Fibres could generate electricity from body motion
Feb 13, 2008
‘Power dressing’ could take on an entirely new meaning thanks to novel energy-scavenging textile fibres created by researchers at the Georgia Institute of Technology in the US. They claim that a pair of trousers worn by a hiker or a tent fluttering in the breeze could generate enough electricity to charge a mobile phone, if they were made from fabric woven from the fibres.
The fibres consist of millions of 100 nm-diameter zinc oxide nanowires grown on the surface of much larger Kevlar strands. The nanowires are about 3.5 µm long and radiate outwards from the surface of the Kevlar, which can then be twisted together to create thicker fibres and ultimately woven to make a durable fabric.
When such a fabric is stretched, crumpled or otherwise disturbed, the nanowires would rub against each other and bend. Because zinc oxide is a piezoelectric material, this bending causes several millivolts to develop along the nanowire.
According to Georgia Tech’s Zhong Lin Wang, who led the project, the key challenge in designing fibres for such a “piezotronic” material is how to extract tiny amounts of electricity from lots and lots of nanowires (Nature 451 809).
To prove that they could do this, the team coated one Kevlar-nanowire strand with gold and twisted it around a second bare Kevlar-nanowire strand. Since gold is a good conductor and zinc oxide a semiconductor, a Schottky barrier is formed where the nanowires touch. This means that current can flow in one direction across this barrier allowing an electrical circuit to be made and electrical energy extracted from the bare nanowires.

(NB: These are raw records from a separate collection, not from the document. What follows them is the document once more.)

| Crystal | Space group | System | lab value | Theory | Remark | Result |
|---|---|---|---|---|---|---|
| Ba3SrMg2Si4O14 | Cm | - | - | DFT-r2SCAN | - | net magnetization 0.00 μB per atom |
| Ho4GaSe3 | I4/mmm | - | - | r2SCAN+rVV10 | - | formation energy per atom -1.79 eV per atom |
| Pr$_4$GaGe$_3$ | No. 25 | - | - | r2SCAN+rVV10 | 4f moments left out; the magnetic order is undecided | largest atomic magnetic moment 0.14 Bohr magnetons; magnetization 0.00 T; magnitude of the spin polarization at the Fermi level 7 % |
| Ga$_4$C$_3$ | No. 166 | - | - | DFT-r2SCAN | - | net magnetization 0.00 μB per atom |
| YTa$_2$N$_4$ (100) surface | No. 62 | - | - | DFT-r2SCAN | - | surface energy σ 1.63 J/m2 |
| PbDy2O2 | I4/mmm | (103) surface | - | DFT-r2SCAN | - | vacuum work function 3.37 eV |
| CaGa10O16 | R3m | - | - | DFT-r2SCAN | - | r2SCAN-BTE phonon thermal conductivity at 300 K, maximised over all directions 5.55 W m-1 K-1 |
| Cd$_4$BeTe$_5$ | No. 44 | - | - | TASK | - | theoretical TASK lowest direct band gap minus fundamental band gap 0.00 eV |
| Li$_3$HoSb$_2$ | No. 164 | - | - | r2SCAN, calibrated | - | isomer shift δ(¹²¹Sb) 1.78 mm/s |
| Ba$_2$TaS$_4$ (001) surface | No. 139 | - | - | r2SCAN+rVV10 | - | surface energy σ 0.49 J/m2 |
| LuGaO$_3$ | No. 185 | - | - | G0W0 with spin-orbit coupling | - | theoretical energy gap 5.02 eV |
| Ca$_5$Ni$_2$Sb | No. 140 | - | - | the bands' velocities (r2SCAN, with PBEsol's spin-orbit correction) | - | unscreened plasma frequency ω$_p$ from the r²SCAN functional 2.12 eV |
| Th$_5$As$_4$Te | No. 12 | - | - | the bands' velocities (r2SCAN, with PBEsol's spin-orbit correction) | - | unscreened plasma frequency ω$_p$ from the r²SCAN functional 3.99 eV |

The team connected an ammeter between the gold and bare strands and the entwined strands were flexed so that one strand rubbed against the other. For entwined strands several millimetres long, Wang and colleagues measured a peak current of about 4 nA. The team estimate that a fabric made of the material would contain millions of such strands and that it could generate as much as 80 mW per square metre. However, Wang cautioned that connecting up all these strands to extract a useful amount of energy remains a significant challenge.

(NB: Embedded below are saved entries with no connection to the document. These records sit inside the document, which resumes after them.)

DFT results

According to r²SCAN, the (010) surface of Sc5HfZn6 (space group Cmmm) (7.0 Å film) has a DOS near EF (about ±0.2 eV) of 0.911 states/eV per atom.

According to LDA, TiRuRhZn (space group F-43m) has a DOS near EF (about ±0.2 eV) of 0.817 states/eV per atom and an average electron speed at the Fermi level of 3.391 10⁵ m/s.

At the MS1 level, PtAl4Ge (space group P4/mmm) shows a DOS near EF (about ±0.2 eV) of 0.226 states/eV per atom.

According to r²SCAN, WMoCrC3 (space group P3m1) has a DOS near EF (about ±0.2 eV) of 0.212 states/eV per atom.

According to PBEsol, ordered Ga0.25Al0.75P0.25Sb0.75 (space group R3m) has a DOS near EF (about ±0.2 eV) of 0.042 states/eV per atom, a G_Hill of 29.98 GPa, an E_Hill of 76.56 GPa, an elastic stiffness c11 of 98.60 GPa, an elastic stiffness c12 of 36.76 GPa and an elastic stiffness c13 of 32.06 GPa.

According to HSE06, Ca2In2Bi3 (space group C2/m) has a DOS near EF (about ±0.2 eV) of 0.196 states/eV per atom.

According to HSE06, the (001) surface of ScAu8Ga2 (space group P-1) (14.8 Å film) has a DOS near EF (about ±0.2 eV) of 0.266 states/eV per atom.

According to AM05, a film with its surfaces parallel to the (110) planes of SrCa2Al (~8 Å thick, indexed on the ordered crystal's axes, outermost Ca replaced by Y) has a DOS near EF (about ±0.2 eV) of 1.178 states/eV per atom.

At the HSE06 level, the (111) surface of V (vanadium metal) (space group Im-3m) (slab thickness = 16.2 Å) shows a DOS near EF (about ±0.2 eV) of 1.066 states/eV per atom.

According to PBEsol, a film with its surfaces parallel to the (001) planes of PtCu2 (≈11 Å thick, Cu → Ag substitution at the outermost Cu sites) (remark: doubtful) has a DOS near EF (about ±0.2 eV) of 0.467 states/eV per atom.

According to BEEF-vdW, the (110) surface of Ca2PdAu (space group Fm-3m) (12.5 Å film) (remark: doubtful) has a DOS near EF (about ±0.2 eV) of 0.522 states/eV per atom.

At the HSE06 level, MnNi2Al3(110) surface (space group P4/mmm) (slab thickness = 4.0 Å) shows a DOS near EF (about ±0.2 eV) of 0.404 states/eV per atom, a DOS spin polarization near EF of -17.02 % and a largest atomic spin magnetic moment of 3.975 μ_B.

According to PBEsol, HfVAu4(101) surface (space group P4/mmm) (slab thickness = 9.6 Å) has a DOS near EF (about ±0.2 eV) of 0.762 states/eV per atom, a DOS spin polarization near EF of 18.40 % and a largest atomic spin magnetic moment of 2.038 μ_B.

According to r²SCAN, a (100) film of Pd4AgSn (about 8 Å thick (on the ordered crystal's own axes), with Cu for the outermost Pd) (remark: doubtful) has a DOS near EF (about ±0.2 eV) of 0.384 states/eV per atom.

According to r2SCAN+rVV10, La2YNi2B2N3 (space group I4/mmm) has a DOS near EF (about ±0.2 eV) of 0.444 states/eV per atom.

According to PBEsol, Ru3Rh3Co2(11-20) surface (space group R-3m) (slab thickness = 5.3 Å) has a DOS near EF (about ±0.2 eV) of 1.555 states/eV per atom, a DOS spin polarization near EF of -8.89 % and a largest atomic spin magnetic moment of 1.765 μ_B.

According to MS1, the (101) surface of Sc4ZrRu5 (space group P4/mmm) (12.5 Å film) has a DOS near EF (about ±0.2 eV) of 0.745 states/eV per atom.

According to r2SCAN+D3(BJ), CaAg2Zn2 (space group I4/mmm) has a DOS near EF (about ±0.2 eV) of 0.412 states/eV per atom.

According to HSE06, Ni2Si (dinickel silicide) (space group Fm-3m) has a DOS near EF (about ±0.2 eV) of 0.508 states/eV per atom and an average electron speed at the Fermi level of 6.488 10⁵ m/s.

At the PBEsol level, Zr2VCN2(010) surface (space group Imm2) (slab thickness = 9.0 Å) shows a DOS near EF (about ±0.2 eV) of 0.383 states/eV per atom.

At the r²SCAN level, Sc4Rh2NiGa(10-10) surface (space group R-3m) (slab thickness = 5.2 Å) shows a DOS near EF (about ±0.2 eV) of 0.739 states/eV per atom.

According to PBEsol, a film with its surfaces parallel to the (11-20) planes of Zr3C (≈8 Å thick, Zr → Ta substitution at the outermost Zr sites) has a DOS near EF (about ±0.2 eV) of 1.175 states/eV per atom.

At the r2SCAN+SOC level, Mo5Pt4(110) surface (space group I4/mmm) (slab thickness = 11.8 Å) shows a DOS near EF (about ±0.2 eV) of 0.996 states/eV per atom.

At the r2SCAN+D3(BJ)-ATM level, NbV2C (space group Cmcm) shows a DOS near EF (about ±0.2 eV) of 0.457 states/eV per atom.

According to r²SCAN, the (100) surface of V7Rh (space group I4/mmm) (8.4 Å film) has a DOS near EF (about ±0.2 eV) of 1.032 states/eV per atom.

According to r2SCAN+rVV10, PtNiCu3(010) surface (space group Imm2) (slab thickness = 3.5 Å) has a DOS near EF (about ±0.2 eV) of 0.666 states/eV per atom, a DOS spin polarization near EF of -44.23 % and a largest atomic spin magnetic moment of 0.805 μ_B.

At the LDA level, Ru3Ir (space group Pmmn) shows a DOS near EF (about ±0.2 eV) of 0.829 states/eV per atom.

At the PBEsol level, the (100) surface of LaCoPO (lanthanum cobalt phosphide oxide) (space group P4/nmm) (slab thickness = 7.8 Å) shows a DOS near EF (about ±0.2 eV) of 0.370 states/eV per atom and a largest atomic spin magnetic moment of 0.000 μ_B.

According to HSE03, a (10-10) film of VAl5 (about 13 Å thick ({11-20} on the underlying hexagonal axes), with In for the outermost Al) has a DOS near EF (about ±0.2 eV) of 0.376 states/eV per atom, a DOS spin polarization near EF of -18.43 % and a largest atomic spin magnetic moment of 2.706 μ_B.

At the HISS+SOC level, the (110) surface of Zr3Au (space group P4/mmm) (6.8 Å film) shows a DOS near EF (about ±0.2 eV) of 0.835 states/eV per atom.

According to HSE03, a film with its surfaces parallel to the (110) planes of LaSb (lanthanum monoantimonide) (≈15 Å thick, La → Y substitution at the outermost La sites) has a DOS near EF (about ±0.2 eV) of 0.406 states/eV per atom.

According to LDA, Ru2Rh(10-11) surface (space group P-3m1) (slab thickness = 9.2 Å) has a DOS near EF (about ±0.2 eV) of 1.407 states/eV per atom.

According to Wang, such a fabric would be strong and light weight and several layers could be designed into a garment that could power a portable electronic device or charge a mobile phone from the wearer’s movements. It could also be incorporated into tents, curtains or flags that could harvest energy from the wind.
Wang has applied for several patents and has just set up a company called Nanopiezotronics to commercialize the technology. While he wouldn’t say how much it would cost to make his fabric, it is likely to be expensive and as a result Wang believes that the military will be the first to use the technology.